After a personal tragedy, Jane needs a fresh start. When she finds One Folgate Street she is instantly drawn to the space—and to its aloof but seductive creator. Moving in, Jane soon learns about the untimely death of the home’s previous tenant, a woman similar to Jane in age and appearance. As Jane tries to untangle truth from lies, she unwittingly follows the same patterns, makes the same choices, crosses paths with the same people, and experiences the same terror, as the girl before.
Let’s talk about the plot:
Okay, so I was definitely intrigued when I first started this. I enjoyed the multiple chapter point of views, and it was definitely reading as something unique – initially it all read as one long paragraph in the chapters, and even when there was dialogue, there weren’t any speech marks. This gave me Illuminae type vibes; it felt like I was reading an undesclosed document.
So from the past we have Emma and Simon, two seemingly in love people who have moved into this insane house, which sort of reminded me of the futuristic home in the Simpsons, voiced by Pierce Brosnan. It was high tech and there were a crazy set of rules and regulations Simon and Emma had to abide by, why they even wanted to live there? I don’t know. I have so many unanswered questions it’s infuriating.
And we have Jane, in the future; who is moving into the same house many years later; and seemingly has lots in common with Emma, who we learnt met her fate in the house.
This is where the mystery sets in, and its full of dramatic irony which was brilliant, but the ending ruined it for me. Okay so i was really annoyed by the revelation, of who killed Emma, I didn’t see it coming; but the ending, as it were, of Jane’s story, just made me think:
‘Are you kidding? You went through all this crap and that’s how you react?’
Let’s talk about the characters:
Emma (past) Jane (present):
Both characters had much in common, they even shared an appearance. Literally their lives were almost identical, and even though they never met, Jane definitely felt Emma’s prescience throughout (and Jane finds herself caught up in Emma’s murder, seen as her ex boyfriend thinks it’s Emma’s lover who killed her). Essentially this book was full of a love square, even though it happened over two different times. I found both Emma and Jane to be fickle, their mood swings annoyed me, they went from feeling love to hate in half a minute. Ugh!
Edward, the architect of this ridiculous house, annoyed me from the start. So we initially feel sorry for him because his wife and infant son are killed prior to this book, but we don’t know how, exactly. Well we’re given a reason but I didn’t buy it, it might have been a cover up, but who knows.

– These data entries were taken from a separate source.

## ordered AlP0.75As0.25 [R3m]
MACE-MPA-0 (machine-learned potential) results
bulk modulus B_0: 94 GPa

## HfC [Fm-3m], on the lattice of TaC
GGA-PBEsol results
bulk modulus B_0: 393 GPa
experiment: unstrained HfC (B1 NaCl, Fm-3m): bulk modulus 242 GPa (298 K)

## CrFeB8 [P2/m]
MACE-MPA-0 (machine-learned potential) results
bulk modulus B_0: 275 GPa

## ordered Sr0.5Ba0.5O [R-3m], at 4 GPa
GGA-PBE results
bulk modulus B_0: 93 GPa

## YAgGe [P-62m]
GGA-PBEsol results
bulk modulus B_0: 96 GPa

## HfPtS2Se2 [P2/m]
PBE+D3(BJ) results
bulk modulus B_0: 38 GPa

## Nb5C2N3 [R-3m]
PET-OMAD-S (machine-learned potential) results
bulk modulus B_0: 283 GPa

## TlAl2P3 [I-4m2]
LDA results
bulk modulus B_0: 79 GPa

## YPb3 [Pm-3m]
vdW-DF-cx results
bulk modulus B_0: 55 GPa

## δ′-NbN [P63/mmc]
GGA-PBE results
bulk modulus B_0: 304 GPa
experiment: NbN (hexagonal epsilon-NbN, P63/mmc): bulk modulus 360 GPa (powder, synchrotron XRD in diamond-anvil cell)

## cubic LaOF [F-43m]
GGA-PBE results
bulk modulus B_0: 119 GPa

## wurtzite GaN
GFN1-xTB (tight binding) results
bulk modulus B_0: 98 GPa
experiment: bulk modulus 187 GPa (wurtzite, high-pressure X-ray diffraction)

## Al5Ga2N7 [R3m]
PET-OMat-S (machine-learned potential) results
bulk modulus B_0: 184 GPa

## LiFeAsO4 [I-4]
PET-OMat-S (machine-learned potential) results
bulk modulus B_0: 52 GPa

## NiAs-type TiAs [P63/mmc], optimized from the NiAs prototype
LDA results
bulk modulus B_0: 136 GPa

## NbW2MoSi8 [P2/m]
PET-MAD-S 1.6 (machine-learned potential) results
bulk modulus B_0: 187 GPa

## cubic SrSnO3 [Pm-3m], at 12 GPa
GGA-PBE results
bulk modulus B_0: 198 GPa

## SnSiC2 [R3m]
GGA-PBEsol results
bulk modulus B_0: 169 GPa

## Mg3SSe2 [P-3m1]
PET-MAD-S 1.6 (machine-learned potential) results
bulk modulus B_0: 70 GPa

## Hg2AsI [R3m]
PET-MAD-S 1.6 (machine-learned potential) results
bulk modulus B_0: 27 GPa

## SiC [Imm2]
GGA-PBEsol results
bulk modulus B_0: 199 GPa
experiment: SiC (cubic, F-43m): bulk modulus 225 GPa

## Ti3VO8 [Cm]
PET-OMat-S (machine-learned potential) results
bulk modulus B_0: 165 GPa

## SnSi2O6 [C2]
SevenNet-l3i5+D3(BJ) (machine-learned potential) results
bulk modulus B_0: 36 GPa

## pyrite-type ZnSe2 [Pa-3]
LDA results
bulk modulus B_0: 75 GPa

He’s a psychopath, he treats both Emma and Jane despicably, and Simon isn’t much better; Simon says that he hates Edward, but honestly, he’s not much better, in fact, I don’t know who’s worse by the end. They’re both egomaniacs and it’s ridiculous, I hate any novel that is so suggestive towards domestic violence, so that made me particularly angry.
Let’s talk about the writing:
Okay, so as I said, the writing was unique to start off with, and defined atmospheric. But it got repetitive, and it was frustrating reading it continuously without the speech marks (unlike Illuminae, the novelty wore off pretty much instantly). I felt also that this book definitely dragged in places, it felt so much longer than its 406 pages. The one twist wasn’t nearly enough to save this book, and I can’t say I’d recommend it to anyone else in a heartbeat, but again, this is just my thoughts. That one decision of Jane’s annoyed me so much, I felt like it went against her character entirely.
And as for Astrid, who we meet at the end, all I’ll say is, good luck.